Novel robust optimization method of lithographic conditions for correlative multilayers beyond 65 nm node

Abstract

Parameter optimization is a key issue to develop low-k1 lithography processes, in which the number of error factors and that of critical patterns have been increasing. In order to attain a target performance of integrated circuits under numerous error factors (or noise factors), this paper describes a novel method to optimize various parameters simultaneously. The parameters include not only those related to exposure conditions such as NA, sigma and etc, but also include those related to layout restrictions for various patterns. The optimization method we applied is based on the Taguchi method for robust design experiments, which uses orthogonal arrays with a single criterion, which is called “signal-to-noise (SN) ratio”, for optimization. The optimization is performed so as to maximize the SN ratio for a pattern critical-dimension (CD) or the SN ratio for an operating window such as the open-to-short operating window of electric connections.
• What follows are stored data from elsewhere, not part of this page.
Relaxed structures from a DFT study of interstitial H near the interface of amorphous Al2O3 on amorphous In3GaZn2O8

They can include metastable forms and reference structures, such as a clean host or a free molecule. Learned potentials proposed many of the starting structures, and made any amorphous part.

A periodic cell (Al52Ga10HIn30O158Zn20, charge +1), relaxed in r2SCAN:
271
Lattice="11 0 0 0 11 0 0 0 26.1985" pbc="T T T"
O 0.332 10.075 0.211
O 7.53 9.469 0.26
In 8.249 3.514 0.383
In 2.543 3.761 0.629
O 5.55 7.154 0.629
Zn 6.909 0.228 0.816
Zn 3.582 0.347 0.767
O 9.208 5.189 1.019
Ga 5.729 5.265 1.046
In 3.472 7.458 1.098
In 9.389 9.119 1.092
O 5.967 3.195 1.162
O 1.322 7.738 1.166
O 3.85 5.222 1.415
In 0.074 6.048 1.41
Zn 0.041 2.45 1.612
O 9.176 2.248 1.721
O 3.27 9.685 1.737
O 3.293 2.05 1.908
Zn 1.334 9.714 1.953
O 1.028 4.005 2.269
O 9.43 7.503 2.432
O 5.845 0.109 2.454
O 0.851 0.806 2.544
O 8.849 10.528 2.589
Zn 8.438 5.74 2.715
In 5.325 2.125 2.802
O 6.502 5.631 2.778
O 3.945 7.28 3.165
Ga 2.328 1.54 3.443
Zn 4.14 5.209 3.404
Ga 10.329 0.119 3.498
Zn 8.87 2.751 3.536
O 0.571 6.544 3.633
O 0.242 9.46 3.634
In 4.299 9.473 3.554
O 7.161 1.979 3.946
O 9.429 4.529 4.025
Ga 10.189 7.757 4.137
O 4.695 3.533 4.227
O 6.15 8.934 4.247
In 7.272 10.703 4.156
O 3.538 0.384 4.268
In 0.636 4.472 4.309
Zn 2.324 7.145 4.29
O 10.05 1.518 4.617
In 6.41 6.899 4.591
O 2.662 5.31 4.816
O 1.754 2.585 4.852
O 8.536 7.151 5.047
O 2.985 8.729 5.237
Zn 1.208 9.496 5.351
In 6.34 2.884 5.637
O 8.83 10.176 5.603
O 6.846 5.001 5.693
O 10.855 8.133 5.918
Zn 4.298 0.491 6.033

Relaxed structures: R-3m KErS2(10-14) on P21 Te2O5(001)

3 cells of KErS2(10-14) on 4 of Te2O5(001), with [12-3-1] along [010]; the film is strained by +0.3% and −2.3% in the plane and +0.6% along its normal. The learned potential PET-MAD placed the film on the substrate, for up to three pairs of terminations. DFT then relaxed up to 6 Å on each side of the interface, with the rest of the substrate held and the rest of the film rigid, and the same atoms of each slab alone.

The interface (21 Er, 21 K, 120 O, 42 S and 48 Te atoms), relaxed in r2SCAN+rVV10:
252
Lattice="-9.3615 0 0 -4.6808 -10.7413 0 0 0 57.6" pbc="T T F"
O -12.28 -9.901 7.187
O -7.599 -9.901 7.187
O -7.599 -4.53 7.187
O -2.918 -4.53 7.187
Te -9.09 -9.444 8.073
Te -4.409 -9.444 8.073
Te -9.09 -4.074 8.073
Te -4.409 -4.074 8.073
O -8.411 -8.06 9.301
O -3.73 -8.06 9.301
O -8.411 -2.689 9.301
O -3.73 -2.689 9.301
O -8.939 -5.444 9.455
O -4.258 -5.444 9.455
O -8.939 -0.074 9.455
O -4.258 -0.074 9.455
O -11.043 -9.504 10.272
O -6.363 -9.504 10.272
O -10.973 -6.833 10.309
O -6.292 -6.833 10.309
O -11.043 -4.134 10.272
O -6.363 -4.134 10.272
O -6.292 -1.463 10.309
O -1.611 -1.463 10.309
Te -12.213 -8.118 10.985
Te -7.532 -8.118 10.985
Te -7.532 -2.747 10.985
Te -2.852 -2.747 10.985
Te -9.89 -5.458 11.133
Te -5.209 -5.458 11.133
Te -5.209 -0.087 11.133
Te -0.529 -0.087 11.133
O -13.367 -9.445 11.829
O -8.686 -9.445 11.829
O -8.628 -6.758 11.804
O -3.947 -6.758 11.804
O -8.686 -4.075 11.829
O -4.005 -4.075 11.829
O -8.628 -1.387 11.804
O -3.948 -1.387 11.804
O -11.248 -8.2 12.645
O -6.567 -8.2 12.645
O -6.567 -2.83 12.645
O -1.886 -2.83 12.645
O -10.717 -5.502 12.826
O -6.036 -5.502 12.826
O -6.036 -0.131 12.826
O -1.356 -0.131 12.826
Te -11.693 -9.491 14.006
Te -7.012 -9.491 14.006
Te -7.012 -4.121 14.006
Te -2.331 -4.121 14.006
O -10.05 -9.176 14.842
O -5.369 -9.176 14.842
O -10.05 -3.805 14.842
O -5.369 -3.805 14.842
O -12.39 -7.771 14.939
O -7.709 -7.771 14.939
O -7.709 -2.4 14.939
O -3.029 -2.4 14.939
Te -9.352 -7.455 15.775
Te -4.672 -7.455 15.775
Te -9.352 -2.085 15.775
Te -4.672 -2.085 15.775
O -8.377 -6.074 16.955
O -3.696 -6.074 16.955
O -8.377 -0.704 16.955
O -3.696 -0.704 16.955
O -8.923 -8.729 17.138
O -4.242 -8.729 17.138
O -8.923 -3.358 17.138
O -4.242 -3.358 17.138
O -10.978 -7.445 17.939
O -6.297 -7.445 17.939
O -6.297 -2.075 17.939
O -1.616 -2.075 17.939
O -10.992 -10.124 17.977
O -6.311 -10.124 17.977
O -10.992 -4.754 17.977
O -6.311 -4.754 17.977
Te -7.526 -6.081 18.608
Te -2.845 -6.081 18.608
Te -7.526 -0.71 18.608
Te -2.845 -0.71 18.608
Te -9.866 -8.797 18.8
Te -5.186 -8.797 18.8
Te -9.866 -3.427 18.8
Te -5.186 -3.427 18.8
O -13.332 -10.124 19.431
O -8.651 -10.124 19.431
O -8.651 -4.754 19.431
O -3.97 -4.754 19.431
O -8.637 -7.433 19.469
O -3.957 -7.433 19.469
O -8.637 -2.063 19.469
O -3.957 -2.063 19.469
O -11.264 -6.15 20.27
O -6.583 -6.15 20.27
O -6.583 -0.779 20.27
O -1.902 -0.779 20.27
O -10.717 -8.804 20.453
O -6.036 -8.804 20.453
O -10.717 -3.433 20.453
O -6.036 -3.433 20.453
Te -11.693 -7.423 21.633
Te -7.012 -7.423 21.633
Te -7.012 -2.052 21.633
Te -2.331 -2.052 21.633
O -10.05 -7.108 22.469
O -5.369 -7.108 22.469
O -10.05 -1.737 22.469
O -5.369 -1.737 22.469
O -7.709 -5.702 22.566
O -3.029 -5.702 22.566
O -7.709 -0.332 22.566
O -3.029 -0.332 22.566
Te -9.352 -5.387 23.402
Te -4.672 -5.387 23.402
Te -9.352 -0.016 23.402
Te -4.672 -0.016 23.402
O -8.402 -9.406 24.617
O -8.368 -4.024 24.607
O -13.102 -9.443 24.667
O -8.968 -6.7 24.733
O -4.273 -6.698 24.745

Two cases of optimization are reported in this article, one for an intermediate metal layer in a 45 nm-node device, and the other for a via-hole layer connected to the metal layer. Any type of noise factors and critical patterns could be taken into account and an optimum set of parameters could be determined quickly and simultaneously by applying the method. The results demonstrate that this global optimization method is a very powerful tool to optimize multiple parameters in low-k1 lithography processes.